The Second Sky: Progressively Greater Stuck

I spent most of the time since my last post semi-stuck — “semi” because I had the option of unsticking myself at any time. There was an obvious path forward, and I wasn’t taking it. You know how there are extra-hard secret rooms? I had found an entire secret level, an extravagance that DROD generally saves for after Mastery.

Named “Tar Recycling Annex”, it was all about the way tar interacts with spike traps, which destroy it by the same rules as your sword. As a well-regulated imperial sub-system, there’s a uniformity to the rooms here. In every room, there’s a tar/spike chamber with a walkway around it, gated by pressure plates, and you have to get the tar to weigh down the right pressure plates for long enough to let you walk all the way around the walkway and reach a conquest token.

Conquest tokens have been part of the DROD for a few episodes now, but it seems to me that The Second Sky uses them more extensively than prior games. The idea is that they add an extra requirement to a puzzle: in addition to slaying all the monsters, you also have to step on the conquest tokens. There have even been puzzles with just the tokens and no monsters. Now, for most puzzle designs, they’re not absolutely necessary. If you want the player to go to a particular spot, you can put a roach in a corner and immobilize it with a force arrow, or put an orb there that opens the exit door, or various other tricks familiar to the experienced DROD player. The choice to use conquest tokens here is purely an aesthetic and thematic one. These feel of these rooms is stable, controlled, and mechanized. That means no extraneous monsters and no human conveniences.

Anyway, these rooms are hard. And there’s even a harder variant of one of the harder ones in a secret room. If I were still doing replays, I’d probably still be stubbornly refusing to move on, but since there’s still so much of the game I haven’t seen yet, I ditched with only half the level completed, something I don’t usually do in DROD because DROD doesn’t usually give you opportunities to do it. But The Second Sky encourages the player to skip around from level to level more than usual. Sure, there’s always been the Restore menu, letting you go back to any checkpoint you’ve hit, but now there’s also a world map, accessible whenever you exit a level, that makes it easy to revisit levels without losing state.

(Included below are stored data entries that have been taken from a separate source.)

Relaxed crystal structures

BaV2O5(SeO3) (Pnma), relaxed in r2SCAN:
{"group": "Pnma", "cell": {"a": 14.051, "b": 5.366, "c": 9.02}, "sites": [["Ba", "4c", 0.0784, 0.25, 0.199], ["V", "4c", 0.2868, 0.25, 0.4404], ["V", "4c", 0.3391, 0.25, 0.0313], ["Se", "4c", 0.1021, 0.25, 0.7798], ["O", "4c", 0.2754, 0.25, 0.1878], ["O", "4c", 0.3043, 0.25, 0.614], ["O", "4c", 0.451, 0.25, 0.079], ["O", "4c", 0.4851, 0.25, 0.7373], ["O", "8d", 0.112, 0.0041, 0.9061], ["O", "8d", 0.1932, 0.0133, 0.4226]]}

Ba8V15TcO40(SeO3)8 (Pm), relaxed in r2SCAN:
{"group": "Pm", "cell": {"a": 14.098, "b": 10.746, "c": 9.011, "beta": 90.07}, "sites": [["Tc", "1a", 0.2855, 0, 0.4284], ["Ba", "1a", 0.0733, 0, 0.1981], ["Ba", "1b", 0.0795, 0.5, 0.2016], ["Ba", "1a", 0.5789, 0, 0.3005], ["Ba", "1b", 0.5795, 0.5, 0.3013], ["Ba", "2c", 0.9209, 0.2493, 0.8013], ["Ba", "2c", 0.4206, 0.2475, 0.6987], ["V", "1b", 0.2883, 0.5, 0.4415], ["V", "1a", 0.7864, 0, 0.0604], ["V", "1b", 0.7863, 0.5, 0.0588], ["V", "2c", 0.7132, 0.2507, 0.5593], ["V", "2c", 0.2129, 0.251, 0.9414], ["V", "1a", 0.3389, 0, 0.0324], ["V", "1b", 0.3394, 0.5, 0.0305], ["V", "1a", 0.8379, 0, 0.4691], ["V", "1b", 0.8391, 0.5, 0.4688], ["V", "2c", 0.6609, 0.2501, 0.9682], ["V", "2c", 0.1592, 0.2527, 0.534], ["Se", "1a", 0.1044, 0, 0.7812], ["Se", "1b", 0.1004, 0.5, 0.7813], ["Se", "1a", 0.6039, 0, 0.7189], ["Se", "1b", 0.6017, 0.5, 0.7202], ["Se", "2c", 0.8974, 0.2511, 0.2204], ["Se", "2c", 0.4005, 0.2544, 0.2778], ["O", "1a", 0.2768, 0, 0.1949], ["O", "1b", 0.276, 0.5, 0.1866], ["O", "1a", 0.7745, 0, 0.3121], ["O", "1b", 0.7759, 0.5, 0.3118], ["O", "2c", 0.7245, 0.2499, 0.812], ["O", "2c", 0.2237, 0.2488, 0.69], ["O", "1a", 0.3118, 0, 0.6147], ["O", "1b", 0.3056, 0.5, 0.6154], ["O", "1a", 0.8055, 0, 0.8869], ["O", "1b", 0.8033, 0.5, 0.885], ["O", "2c", 0.6961, 0.2506, 0.3854], ["O", "2c", 0.1959, 0.2503, 0.1153], ["O", "1a", 0.4505, 0, 0.0772], ["O", "1b", 0.4508, 0.5, 0.0788], ["O", "1a", 0.9494, 0, 0.4217], ["O", "1b", 0.9507, 0.5, 0.4214], ["O", "2c", 0.5494, 0.2499, 0.9197], ["O", "2c", 0.0479, 0.2625, 0.5824], ["O", "1a", 0.4875, 0, 0.7387], ["O", "1b", 0.4852, 0.5, 0.7358], ["O", "1a", 0.988, 0, 0.7604], ["O", "1b", 0.9837, 0.5, 0.7697], ["O", "2c", 0.5169, 0.2522, 0.2594], ["O", "2c", 0.0141, 0.2513, 0.2373], ["O", "2c", 0.1128, 0.1226, 0.9081], ["O", "2c", 0.1127, 0.3774, 0.908], ["O", "2c", 0.6126, 0.1228, 0.5924], ["O", "2c", 0.6126, 0.3771, 0.5938], ["O", "2c", 0.8878, 0.1269, 0.0956], ["O", "2c", 0.8871, 0.3728, 0.0928], ["O", "2c", 0.3912, 0.1315, 0.4047], ["O", "2c", 0.3914, 0.3756, 0.4052], ["O", "2c", 0.1831, 0.1192, 0.4259], ["O", "2c", 0.1968, 0.381, 0.4224], ["O", "2c", 0.6934, 0.1183, 0.0768], ["O", "2c", 0.6931, 0.3817, 0.0768], ["O", "2c", 0.8063, 0.1317, 0.5777], ["O", "2c", 0.8069, 0.3683, 0.5773], ["O", "2c", 0.3067, 0.1309, 0.9255], ["O", "2c", 0.3069, 0.3675, 0.9228]]}

Ba8V15ReO40(SeO3)8 (Pm), relaxed in r2SCAN:
{"group": "Pm", "cell": {"a": 14.134, "b": 10.759, "c": 8.989, "beta": 90.27}, "sites": [["Re", "1a", 0.2844, 0, 0.4247], ["Ba", "1a", 0.07, 0, 0.1917], ["Ba", "1b", 0.0778, 0.5, 0.1997], ["Ba", "1a", 0.581, 0, 0.2983], ["Ba", "1b", 0.5811, 0.5, 0.299], ["Ba", "2c", 0.9207, 0.2504, 0.8025], ["Ba", "2c", 0.4212, 0.2545, 0.7058], ["V", "1b", 0.2868, 0.5, 0.4392], ["V", "1a", 0.7873, 0, 0.0601], ["V", "1b", 0.7871, 0.5, 0.0592], ["V", "2c", 0.7135, 0.2499, 0.5593], ["V", "2c", 0.2102, 0.251, 0.9447], ["V", "1a", 0.3391, 0, 0.0311], ["V", "1b", 0.3375, 0.5, 0.0338], ["V", "1a", 0.839, 0, 0.4698], ["V", "1b", 0.8391, 0.5, 0.4694], ["V", "2c", 0.6618, 0.2498, 0.9685], ["V", "2c", 0.1583, 0.2531, 0.533], ["Se", "1a", 0.1013, 0, 0.781], ["Se", "1b", 0.1004, 0.5, 0.7831], ["Se", "1a", 0.6013, 0, 0.7177], ["Se", "1b", 0.6041, 0.5, 0.7189], ["Se", "2c", 0.8973, 0.2509, 0.2216], ["Se", "2c", 0.3995, 0.2561, 0.2759], ["O", "1a", 0.2777, 0, 0.2027], ["O", "1b", 0.2745, 0.5, 0.1921], ["O", "1a", 0.7753, 0, 0.3126], ["O", "1b", 0.776, 0.5, 0.3116], ["O", "2c", 0.7244, 0.2498, 0.8111], ["O", "2c", 0.224, 0.247, 0.6871], ["O", "1a", 0.3067, 0, 0.61], ["O", "1b", 0.3063, 0.5, 0.6134], ["O", "1a", 0.8049, 0, 0.886], ["O", "1b", 0.8043, 0.5, 0.885], ["O", "2c", 0.696, 0.25, 0.3848], ["O", "2c", 0.1946, 0.2476, 0.1196], ["O", "1a", 0.4508, 0, 0.0749], ["O", "1b", 0.4494, 0.5, 0.0826], ["O", "1a", 0.9502, 0, 0.4215], ["O", "1b", 0.9504, 0.5, 0.4222], ["O", "2c", 0.55, 0.249, 0.922], ["O", "2c", 0.0479, 0.2594, 0.5827], ["O", "1a", 0.4848, 0, 0.731], ["O", "1b", 0.4879, 0.5, 0.738], ["O", "1a", 0.9849, 0, 0.7617], ["O", "1b", 0.984, 0.5, 0.7675], ["O", "2c", 0.5155, 0.2515, 0.2637], ["O", "2c", 0.0136, 0.2508, 0.2402], ["O", "2c", 0.1107, 0.1224, 0.907], ["O", "2c", 0.1109, 0.377, 0.909], ["O", "2c", 0.6127, 0.1227, 0.5915], ["O", "2c", 0.6128, 0.3772, 0.5926], ["O", "2c", 0.8883, 0.1269, 0.0959], ["O", "2c", 0.8876, 0.3727, 0.094], ["O", "2c", 0.3875, 0.1294, 0.4013], ["O", "2c", 0.3888, 0.3738, 0.4064], ["O", "2c", 0.1854, 0.1191, 0.4212], ["O", "2c", 0.1937, 0.3819, 0.4239], ["O", "2c", 0.6942, 0.1186, 0.0776], ["O", "2c", 0.6937, 0.3816, 0.0765], ["O", "2c", 0.8069, 0.1318, 0.5775], ["O", "2c", 0.8066, 0.3683, 0.5773], ["O", "2c", 0.3083, 0.1293, 0.9269], ["O", "2c", 0.3065, 0.3688, 0.9254]]}

Ba8BiV15O40(SeO3)8 (Pm), relaxed in r2SCAN:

So I was confident that I’d be able to go back and try to recycle more tar whenever I wanted.

What followed was a rather impressive bit of trollery on the part of the developers. Spoilers follow.

For most of the game to this point, there’s been a countdown to the Turning. It starts at over 200 days, and ticks down several days every time Beethro has to travel a significant distance. When I entered the Tar Recycling Annex, the countdown was at 98 days. But the moment I decided to start advancing the plot again, the Genocidal Madman Formerly Known as First Archivist managed to find a control room that let him accelerate the schedule. The world is basically destroyed, the map is wiped, and Beethro is stuck in an abandoned mine. And when I say “stuck”, I mean he can’t even leave the way he came. The only way out is forward, through more difficult puzzles.

It took me a while to realize just how inaccessible the previous levels had become. I can still go back via the Restore menu, of course, but I still hold some hope that I’ll be able to make the Turning unhappen and handle unfinished business diegetically. That’s because of the time beacons. The game has not only introduced a mechanism for rewinding time (in a small, local way), it’s made a point of discussing it in a cutscene, making it a part of the plot. That has to be leading somewhere.